2008-10-09 Thread Jake Beard
FYI, I just tests Aptana with the embedded Gecko renderer on a
compound XHTML-SVG document (.xhtml extension, so the Eclipse wouldn't
get confused about the MIME type), and it totally worked. Nice little
animated SVG prototype running right there in Eclipse :-)

I'm quite pleased about this, as it seems to me that
Eclipse+Aptana+PyDev/RadRails comprises an extermely flexible,
comprehensive environment for developing SVG. It seems to cover
everything except for the design task, but fortunately we have
Inkscape for that... and if someone were to write a
simple-but-functional SVG drawing tool in SVG and JavaScript, then
that would probably be able to slot right into the Gecko widget,
filling in the missing functionality.  Then you'd have an all-in-one
IDE. How cool is that?

Jake

On Thu, Oct 9, 2008 at 8:54 PM, Dailey, David P. [EMAIL PROTECTED] wrote:
 Jake wrote:

At the moment there is certainly no one-stop-shop IDE for SVG
development. It may be conceptually useful, then, to separate
development out into several tasks. This way, you can choose which
tool is most appropriate for any given task.

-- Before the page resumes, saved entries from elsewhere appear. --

Calculated properties

Compound & Space group & Case & expt. & Functional & Result \\
\hline
Pt$_2$In$_3$ & P3m1, no. 156 & neutral vacant Pt site, platinum-rich environment & - & r2SCAN & formation enthalpy 0.2 eV \\
In$_2$Te$_2$Se & Cc, no. 9 & - & - & r2SCAN+rVV10 & formation energy per atom -0.5 eV per atom \\
Zr$_3$N$_4$ & R-3m, no. 166 & - & - & DD-r2SCANH with spin-orbit coupling & smallest vertical gap relative to the band gap E$_g$, both from DD-r2SCANH 0.11 eV \\
LaInSb & P4/nmm, no. 129 & - & - & r2SCAN+rVV10 & rigidity modulus 22 GPa; E-modulus 58 GPa \\
KGaO$_2$ & I-42d, no. 122 & - & - & r2SCAN & rigidity modulus 31 GPa; E-modulus 80 GPa \\
Sc$_2$SbSe$_2$ & R-3m, no. 166 & - & - & r2SCAN+rVV10 & formation energy per atom -1.4 eV per atom \\
KMo$_5$SeS$_9$ & P-1, no. 2 & (001)-oriented surface, slab: large & - & RPBE & H adsorption energy (RPBE) 0.02 eV; RPBE ΔΔE_ads (H − OH) -1.17 eV \\
NaB3As & P-3m1 & - & - & r2SCAN+rVV10, with faces that a learned potential relaxed and DFT didn't & nanoparticle formation energy ΔE$_f$ at a size of 5 nm, using slab models relaxed only with a machine-learned interatomic potential -0.064 eV per atom \\
CrZr$_{15}$O$_6$N$_{18}$ & R3, no. 146 & (10-11)-oriented surface, spin polarisation off & - & r2SCAN & surface energy σ 1.5 J m-2 \\
Ta & Im-3m & (110) surface & Ta (bcc, Im-3m): mean surface energy 2.8 J/m² & r2SCAN & surface energy σ 2.6 J m-2 \\
ottemannite Sn$_2$S$_3$ & - & (001)-oriented surface & Sn2S3 (Pnma): ionisation energy 4.66 eV (single crystal, XPS valence band edge and secondary electron cutoff) & r2SCAN+rVV10 & ionization potential (IP) 5.5 eV \\
HfZr$_2$O$_6$ & P2$_1$/c, no. 14 & - & - & HSE06 & formation energy per atom -3.6 eV per atom \\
Formula; Symmetry; Case; Theory; Result
GeC; P2/m; sheet, 3 layers; rVV10; cleaving energy 0.48 J/m^2
ZrCd3(111); Pm-3m; 15.0 Å thick film; HSE03; N(E) within ~0.2 eV of E_F 0.660 states/eV per atom
SnGe3; R3m; neutral Sn_i center, 32-atom supercell, Ge-rich conditions; DFT (PBEsol); defect formation enthalpy ΔH_f 1.70 eV
TiTa2NbC4(100); I-4m2; 4.4 Å thick film; HSE06 hybrid DFT; WF 3.27 eV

I would propose that SVG
development may be separated at least into:
[A,B,C,D,E...]

 Yes a good insight and the comments you make help with the sort of
 feature-analytic approach I'm pursuing. In fact, one could consider Boolean
 membership in each of your categories A through E as constituting five more
 dimensions for evaluation (perhaps not completely orthogonal one another or
 to the others). Ultimately human concepts (like the concepts of tasks) are
 probably neither taxonomic nor multivariate but graph-theoretic or geometric
 in the sense of a projective geometry or point-set topology (where
 proximities vary like soap bubbles twisted around on higher-dimensional, or
 higher-genus, Klein bottles and pretzels. Either a kladistic or a taxonomic
 approach (both of which have advantages from a navigational perspective)
 will induce certain statistical stress into our model, but I have generally
 chosen to evaluate along a set of more or less objective dimensions in hopes
 that a prospective shopper will know his or her own profile of needs (tasks)
 a priori. A taxonomy will certainly help those with less knowledge of their
 own needs steer more quickly toward happiness. I think that in the
 particular case of SVG, one's reason for boarding the boat may be different
 than their reasons for staying aboard, implying that the more complex
 interface provided by the feature analysis may ultimately save a bit of
 backtracking later on.* It is also an idiosyncracy of my own that I usually
 end up not fitting into the categories of humans that other humans make**,
 so I will probably, out of stubbornness, for wont of a better reason,
 persist with a feature analysis. A very first feature, that I still seek
 evaluation of, is whether or not those particular products do or do not
 support SVG.

 cheers
 David

 * I'm thinking of the particular case here where a person who begins as a
 script writer may later discover they really wish they had the built-in
 graphical editor that came with product Y somewhere in their coding
 environment.
 ** One of my favorite theories of personality has been this: there are two
 kinds of people: those who think there are two kinds of people and those who
 don't. One can actually generate an infinite class of theories of
 personality differing from one another in topological structure, but that
 rather might be considered a departure from the question at hand.